The objective of this exercise is to perform the following operations
- Read a CSV file
- Analyse the Activity data set
- Devise a strategy for imputing all the missing values in the dataset
- Prepare a RMD File containing the above operations
- Publish the File on rPubs
knitr Global Options
# for development
knitr::opts_chunk$set(echo=TRUE, eval=TRUE, error=TRUE, warning=TRUE, message=TRUE, cache=FALSE, tidy=FALSE, fig.path='figures/')
# for production
#knitr::opts_chunk$set(echo=TRUE, eval=TRUE, error=FALSE, warning=FALSE, message=FALSE, cache=FALSE, tidy=FALSE, fig.path='figures/')
Load Libraries
library(dplyr)
## Warning: package 'dplyr' was built under R version 3.3.3
##
## Attaching package: 'dplyr'
## The following objects are masked from 'package:stats':
##
## filter, lag
## The following objects are masked from 'package:base':
##
## intersect, setdiff, setequal, union
Read Data
Read Activity.csv file and display the first 6 rows of data.
cat("\014")
setwd("D:/R-BA/R-Scripts/data")
dfrActivityCSV <- read.csv("./activity.csv", header=T, stringsAsFactors=F)
head(dfrActivityCSV)
## steps date interval
## 1 NA 2012-10-01 0
## 2 NA 2012-10-01 5
## 3 NA 2012-10-01 10
## 4 NA 2012-10-01 15
## 5 NA 2012-10-01 20
## 6 NA 2012-10-01 25
Data Preparation and Imputation
Count the number of NA records before the Data Imputation process
dfrcount <- sum(is.na(dfrActivityCSV))
dfrcount
## [1] 2304
Remove steps containing NA value from the original dataset and store it in new dataframe
dfrActivityMean <- subset(dfrActivityCSV, steps !="NA")

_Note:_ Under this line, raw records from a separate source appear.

Simulation summary

In experiments on BaSi2 (Pnma), the smallest direct gap is 1.39 eV (film, 500 nm, 295 K, direct absorption edge from photocurrent spectrum). Within HSE06, orthorhombic BaSi2 (Pnma) (+3.6% biaxial strain in the (100) plane) is found to have a theoretical smallest direct gap of 1.377 eV.

Within HSE06, Cd3Zn3S4Se2 (C2/m) is found to have a theoretical smallest direct gap of 1.135 eV.

Within SCAN, Sn5SSe3Te (I4mm) is found to have a theoretical smallest direct gap of 0.230 eV.

Within r²SCAN, CuInGe2O6 (R3) (on the lattice of CuInSi2O6) is found to have a theoretical smallest direct gap of 0.277 eV.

Ni3Cu4Zn2 (C2/m); r2SCAN; product of resistivity and electron mean free path along the least favourable axis 8.50 ×10⁻¹⁶ Ω m²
DFT results

OFR2 gives MoRu4Co3 (Cmm2) (at p = 3 GPa) a net magnetic moment μ of 0.3 μB/atom.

Computed values

With rev-vdW-DF2, for its lowest face, we obtain for D023 Al₃Hf (I4/mmm) a surface energy of 1.57 J/m² and a work function of 4.46 eV.

With r2SCAN, for its lowest face, we obtain for rhombohedral Al₃Ca₂Ge (R3̄m) a surface energy of 0.82 J/m² and a work function of 2.89 eV.

Calculations on tetragonal Ag₃Ba₂Bi₄Li (P4̄m2) with r2SCAN, for its lowest face yield a surface energy of 0.47 J/m² and a work function of 3.93 eV.

Calculations on FePtO4 (Cmmm) with r2SCAN+U, for its lowest face yield a surface energy of 0.59 J/m² and a work function of 6.93 eV.

With r2SCAN+U, for its lowest face, we obtain for ilmenite-type GeMnO₃ a surface energy of 0.81 J/m² and an ionisation energy of the face of 4.53 eV.

Calculations on D022 Ga₃Ta with vdW-DF-cx, for its lowest face yield a surface energy of 1.45 J/m² and a work function of 4.52 eV.

Calculations on orthorhombic O₆Rh₂Te (Pnnm) with r2SCAN+U, for its lowest face yield a surface energy of 1.04 J/m² and an ionisation energy of the face of 6.44 eV.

Calculate the mean of steps as per the interval
dfrActivityMean <- summarise(group_by(dfrActivityMean, interval), steps=round(mean(steps),digits = 2))
Function to replace step containing NA with the mean values as per the interval
ImputeNA <- function(step, interval)
{
ifelse(is.na(step), dfrActivityMean[dfrActivityMean$interval == interval, ]$steps, step)
}
Call to Impute function using mapply function from apply function
dfrActivityNew <- dfrActivityCSV
dfrActivityNew$steps <- mapply(ImputeNA, dfrActivityNew$steps, dfrActivityNew$interval)
head(dfrActivityNew)
## steps date interval
## 1 1.72 2012-10-01 0
## 2 0.34 2012-10-01 5
## 3 0.13 2012-10-01 10
## 4 0.15 2012-10-01 15
## 5 0.08 2012-10-01 20
## 6 2.09 2012-10-01 25
Count the number of NA records after the Data Imputation process
dfrcount <- sum(is.na(dfrActivityNew))
dfrcount
## [1] 0
Write the Cleaned data back to a new CSV file
write.csv(dfrActivityNew,"ActivityCleaned.csv",row.names=F)
What are the number of NA records before data imputing process?
-Activity.csv file had 17569 data sets, out of which there were 2304 NA.
After the imputing process what are the records that still have NA as data?
-None of the records have NA after the imputing process.
The strategy to handle missing data or data imputation was met successfully using functions and apply family.